[What the exercise asks] The answer must be one number: how many lines below contain the word "compression".

Saved entries:
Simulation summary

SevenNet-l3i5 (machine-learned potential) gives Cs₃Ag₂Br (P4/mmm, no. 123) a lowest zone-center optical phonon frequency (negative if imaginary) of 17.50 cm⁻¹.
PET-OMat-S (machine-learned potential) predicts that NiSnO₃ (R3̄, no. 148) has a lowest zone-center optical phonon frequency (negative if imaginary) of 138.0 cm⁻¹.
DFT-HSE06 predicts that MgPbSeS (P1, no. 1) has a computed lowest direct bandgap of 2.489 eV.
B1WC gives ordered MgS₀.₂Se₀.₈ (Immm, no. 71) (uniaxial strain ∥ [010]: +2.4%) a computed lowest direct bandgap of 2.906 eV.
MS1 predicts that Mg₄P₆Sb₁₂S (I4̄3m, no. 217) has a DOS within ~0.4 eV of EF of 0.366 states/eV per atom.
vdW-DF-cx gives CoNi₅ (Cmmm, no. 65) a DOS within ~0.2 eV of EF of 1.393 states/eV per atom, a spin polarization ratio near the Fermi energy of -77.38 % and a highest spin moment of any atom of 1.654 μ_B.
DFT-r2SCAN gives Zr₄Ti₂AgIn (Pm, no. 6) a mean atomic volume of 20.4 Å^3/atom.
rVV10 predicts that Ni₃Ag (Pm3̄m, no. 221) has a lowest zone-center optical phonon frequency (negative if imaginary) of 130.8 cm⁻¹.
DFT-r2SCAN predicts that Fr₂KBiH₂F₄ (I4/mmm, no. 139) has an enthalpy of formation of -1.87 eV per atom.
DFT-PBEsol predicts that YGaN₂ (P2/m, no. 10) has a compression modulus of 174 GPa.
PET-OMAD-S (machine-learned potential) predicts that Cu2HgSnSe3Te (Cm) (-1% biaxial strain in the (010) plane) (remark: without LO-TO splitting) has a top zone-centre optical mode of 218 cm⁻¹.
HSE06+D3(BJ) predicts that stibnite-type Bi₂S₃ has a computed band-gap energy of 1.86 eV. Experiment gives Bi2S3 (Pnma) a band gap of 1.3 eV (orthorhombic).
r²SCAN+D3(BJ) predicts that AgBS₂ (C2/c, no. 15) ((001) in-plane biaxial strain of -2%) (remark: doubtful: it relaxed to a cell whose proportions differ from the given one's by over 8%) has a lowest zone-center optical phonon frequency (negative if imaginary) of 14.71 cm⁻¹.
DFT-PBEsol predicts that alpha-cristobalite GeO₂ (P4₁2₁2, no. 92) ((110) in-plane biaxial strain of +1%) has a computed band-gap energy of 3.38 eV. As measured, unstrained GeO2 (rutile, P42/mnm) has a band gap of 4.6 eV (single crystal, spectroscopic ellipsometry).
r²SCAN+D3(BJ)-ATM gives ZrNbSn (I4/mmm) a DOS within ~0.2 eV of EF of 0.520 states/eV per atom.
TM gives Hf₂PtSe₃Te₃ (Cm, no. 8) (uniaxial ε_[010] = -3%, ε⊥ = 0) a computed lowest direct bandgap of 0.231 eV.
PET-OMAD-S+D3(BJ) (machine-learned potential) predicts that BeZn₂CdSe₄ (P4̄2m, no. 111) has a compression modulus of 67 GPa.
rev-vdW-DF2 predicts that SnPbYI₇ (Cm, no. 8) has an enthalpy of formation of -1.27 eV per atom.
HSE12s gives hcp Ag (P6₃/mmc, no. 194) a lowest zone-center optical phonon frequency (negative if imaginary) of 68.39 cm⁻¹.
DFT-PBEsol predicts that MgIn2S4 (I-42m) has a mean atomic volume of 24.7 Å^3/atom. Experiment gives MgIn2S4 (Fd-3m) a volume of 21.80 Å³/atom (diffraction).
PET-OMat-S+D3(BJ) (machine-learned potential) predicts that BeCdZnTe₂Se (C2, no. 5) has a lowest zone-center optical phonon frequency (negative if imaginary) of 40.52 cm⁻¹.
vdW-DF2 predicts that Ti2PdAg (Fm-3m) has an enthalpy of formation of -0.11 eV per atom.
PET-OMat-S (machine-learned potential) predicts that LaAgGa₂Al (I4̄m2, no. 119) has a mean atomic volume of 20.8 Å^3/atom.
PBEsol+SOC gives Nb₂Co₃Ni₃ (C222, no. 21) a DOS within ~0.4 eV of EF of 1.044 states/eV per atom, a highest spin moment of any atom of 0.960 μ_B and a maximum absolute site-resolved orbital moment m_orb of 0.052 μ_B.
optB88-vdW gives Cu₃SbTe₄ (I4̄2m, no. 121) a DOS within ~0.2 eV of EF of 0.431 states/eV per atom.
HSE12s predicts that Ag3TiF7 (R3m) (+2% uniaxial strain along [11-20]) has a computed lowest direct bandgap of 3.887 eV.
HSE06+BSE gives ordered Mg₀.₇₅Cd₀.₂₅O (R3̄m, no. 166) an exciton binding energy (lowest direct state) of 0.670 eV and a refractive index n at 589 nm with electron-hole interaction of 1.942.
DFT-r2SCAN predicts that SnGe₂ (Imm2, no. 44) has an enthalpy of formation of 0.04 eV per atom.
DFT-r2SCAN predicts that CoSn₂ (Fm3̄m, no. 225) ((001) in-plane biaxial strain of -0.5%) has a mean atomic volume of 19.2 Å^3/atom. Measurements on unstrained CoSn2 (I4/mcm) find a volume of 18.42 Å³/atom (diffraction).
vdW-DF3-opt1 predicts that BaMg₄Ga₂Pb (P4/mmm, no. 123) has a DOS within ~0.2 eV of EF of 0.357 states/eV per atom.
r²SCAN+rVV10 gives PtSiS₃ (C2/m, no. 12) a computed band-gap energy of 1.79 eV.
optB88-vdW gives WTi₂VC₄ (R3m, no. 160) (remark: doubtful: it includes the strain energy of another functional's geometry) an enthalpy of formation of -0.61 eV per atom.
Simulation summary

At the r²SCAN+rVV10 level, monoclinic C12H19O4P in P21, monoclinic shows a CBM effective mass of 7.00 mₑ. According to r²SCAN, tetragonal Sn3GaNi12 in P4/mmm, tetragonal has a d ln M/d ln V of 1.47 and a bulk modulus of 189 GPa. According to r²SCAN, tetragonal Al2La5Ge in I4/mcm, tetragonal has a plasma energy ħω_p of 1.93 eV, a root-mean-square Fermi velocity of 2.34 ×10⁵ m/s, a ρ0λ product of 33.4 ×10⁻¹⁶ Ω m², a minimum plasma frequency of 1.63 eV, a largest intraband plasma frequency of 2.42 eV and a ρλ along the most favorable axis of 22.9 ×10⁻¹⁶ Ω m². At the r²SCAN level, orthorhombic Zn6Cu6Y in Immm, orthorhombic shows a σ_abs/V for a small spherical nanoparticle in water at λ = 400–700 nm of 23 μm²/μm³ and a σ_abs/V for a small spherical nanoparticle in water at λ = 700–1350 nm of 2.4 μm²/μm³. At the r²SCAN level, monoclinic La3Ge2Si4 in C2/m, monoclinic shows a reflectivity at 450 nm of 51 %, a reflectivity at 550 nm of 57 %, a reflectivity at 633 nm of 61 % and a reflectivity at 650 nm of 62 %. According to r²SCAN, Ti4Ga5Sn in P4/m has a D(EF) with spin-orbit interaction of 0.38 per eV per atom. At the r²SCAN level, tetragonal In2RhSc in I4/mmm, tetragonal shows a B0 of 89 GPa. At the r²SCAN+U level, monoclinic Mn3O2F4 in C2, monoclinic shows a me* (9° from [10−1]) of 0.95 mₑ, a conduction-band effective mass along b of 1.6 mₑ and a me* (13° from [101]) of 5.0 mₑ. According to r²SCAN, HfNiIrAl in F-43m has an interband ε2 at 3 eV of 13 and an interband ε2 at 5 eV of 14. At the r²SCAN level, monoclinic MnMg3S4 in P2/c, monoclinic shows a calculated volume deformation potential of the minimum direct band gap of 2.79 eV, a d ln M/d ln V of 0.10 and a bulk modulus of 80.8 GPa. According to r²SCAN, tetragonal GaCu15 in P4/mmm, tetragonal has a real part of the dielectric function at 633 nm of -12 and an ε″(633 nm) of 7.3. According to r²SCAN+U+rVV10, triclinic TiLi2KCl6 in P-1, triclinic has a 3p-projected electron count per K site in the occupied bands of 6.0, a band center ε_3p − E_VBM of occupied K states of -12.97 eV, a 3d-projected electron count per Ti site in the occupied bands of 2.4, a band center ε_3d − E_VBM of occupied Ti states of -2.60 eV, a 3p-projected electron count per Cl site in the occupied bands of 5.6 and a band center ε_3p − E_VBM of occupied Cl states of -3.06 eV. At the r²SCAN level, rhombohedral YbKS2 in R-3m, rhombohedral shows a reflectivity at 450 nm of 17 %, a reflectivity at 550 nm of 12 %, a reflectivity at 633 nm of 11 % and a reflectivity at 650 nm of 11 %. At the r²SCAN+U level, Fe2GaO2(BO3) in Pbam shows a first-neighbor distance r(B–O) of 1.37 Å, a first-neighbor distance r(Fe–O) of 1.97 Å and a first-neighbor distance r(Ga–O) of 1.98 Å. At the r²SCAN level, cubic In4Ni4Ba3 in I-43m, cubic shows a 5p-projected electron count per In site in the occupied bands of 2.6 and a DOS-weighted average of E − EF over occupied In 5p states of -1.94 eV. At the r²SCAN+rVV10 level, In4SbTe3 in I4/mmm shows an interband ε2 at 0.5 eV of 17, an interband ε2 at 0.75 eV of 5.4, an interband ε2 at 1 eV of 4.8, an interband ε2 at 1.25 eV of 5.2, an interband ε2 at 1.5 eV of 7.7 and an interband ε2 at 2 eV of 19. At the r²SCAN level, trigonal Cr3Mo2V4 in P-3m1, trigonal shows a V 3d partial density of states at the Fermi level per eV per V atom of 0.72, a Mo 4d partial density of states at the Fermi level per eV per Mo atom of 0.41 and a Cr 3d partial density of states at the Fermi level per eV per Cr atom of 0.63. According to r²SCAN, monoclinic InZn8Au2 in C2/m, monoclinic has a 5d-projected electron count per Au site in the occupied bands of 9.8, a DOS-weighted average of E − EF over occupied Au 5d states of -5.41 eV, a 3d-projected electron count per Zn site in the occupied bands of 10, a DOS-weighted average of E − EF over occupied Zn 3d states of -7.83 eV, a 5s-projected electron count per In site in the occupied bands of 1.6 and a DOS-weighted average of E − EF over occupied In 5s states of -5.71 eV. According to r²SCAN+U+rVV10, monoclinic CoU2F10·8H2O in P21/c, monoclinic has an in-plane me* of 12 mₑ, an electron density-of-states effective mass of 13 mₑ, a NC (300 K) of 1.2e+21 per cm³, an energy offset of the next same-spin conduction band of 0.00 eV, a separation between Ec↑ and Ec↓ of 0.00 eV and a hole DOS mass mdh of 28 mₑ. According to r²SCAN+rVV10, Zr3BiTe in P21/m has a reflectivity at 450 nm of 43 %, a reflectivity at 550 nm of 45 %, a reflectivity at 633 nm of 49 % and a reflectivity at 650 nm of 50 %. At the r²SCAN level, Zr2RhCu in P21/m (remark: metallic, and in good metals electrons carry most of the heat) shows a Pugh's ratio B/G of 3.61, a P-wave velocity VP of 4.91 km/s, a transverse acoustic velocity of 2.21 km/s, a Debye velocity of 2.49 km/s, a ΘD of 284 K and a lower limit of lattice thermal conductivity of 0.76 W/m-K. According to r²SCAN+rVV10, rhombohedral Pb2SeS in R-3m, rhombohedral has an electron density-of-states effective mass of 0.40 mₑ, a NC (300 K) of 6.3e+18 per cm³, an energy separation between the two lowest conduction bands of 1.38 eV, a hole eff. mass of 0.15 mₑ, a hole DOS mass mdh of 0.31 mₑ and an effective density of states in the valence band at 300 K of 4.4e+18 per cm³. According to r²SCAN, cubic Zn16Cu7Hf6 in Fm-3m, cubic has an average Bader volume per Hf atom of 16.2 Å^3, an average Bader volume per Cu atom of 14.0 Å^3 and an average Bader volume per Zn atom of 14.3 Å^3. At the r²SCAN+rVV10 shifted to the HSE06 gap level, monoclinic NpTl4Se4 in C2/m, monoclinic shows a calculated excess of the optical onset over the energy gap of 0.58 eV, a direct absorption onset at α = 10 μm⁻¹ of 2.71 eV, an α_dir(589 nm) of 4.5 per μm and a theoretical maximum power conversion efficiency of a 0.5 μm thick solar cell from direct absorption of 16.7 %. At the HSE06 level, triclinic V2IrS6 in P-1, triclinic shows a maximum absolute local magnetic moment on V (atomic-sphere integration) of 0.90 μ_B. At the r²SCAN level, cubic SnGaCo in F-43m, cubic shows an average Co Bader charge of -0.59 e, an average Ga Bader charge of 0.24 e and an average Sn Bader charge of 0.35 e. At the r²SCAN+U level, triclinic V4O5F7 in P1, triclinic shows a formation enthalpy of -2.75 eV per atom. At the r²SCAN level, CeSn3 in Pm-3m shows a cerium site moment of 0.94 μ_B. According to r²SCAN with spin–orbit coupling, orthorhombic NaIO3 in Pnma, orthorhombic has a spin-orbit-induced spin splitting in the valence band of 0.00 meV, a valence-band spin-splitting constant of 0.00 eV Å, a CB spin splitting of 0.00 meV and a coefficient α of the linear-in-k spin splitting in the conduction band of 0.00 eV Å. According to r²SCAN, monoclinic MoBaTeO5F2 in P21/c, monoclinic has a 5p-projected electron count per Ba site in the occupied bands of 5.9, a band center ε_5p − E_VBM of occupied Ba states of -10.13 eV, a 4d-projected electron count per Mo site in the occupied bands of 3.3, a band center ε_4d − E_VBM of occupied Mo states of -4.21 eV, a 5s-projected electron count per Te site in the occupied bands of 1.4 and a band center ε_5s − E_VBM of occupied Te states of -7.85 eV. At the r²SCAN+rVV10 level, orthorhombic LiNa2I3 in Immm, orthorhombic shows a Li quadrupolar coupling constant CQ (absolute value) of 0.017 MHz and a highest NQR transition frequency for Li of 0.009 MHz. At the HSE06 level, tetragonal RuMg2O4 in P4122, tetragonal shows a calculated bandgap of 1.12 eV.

[Exercise response] 2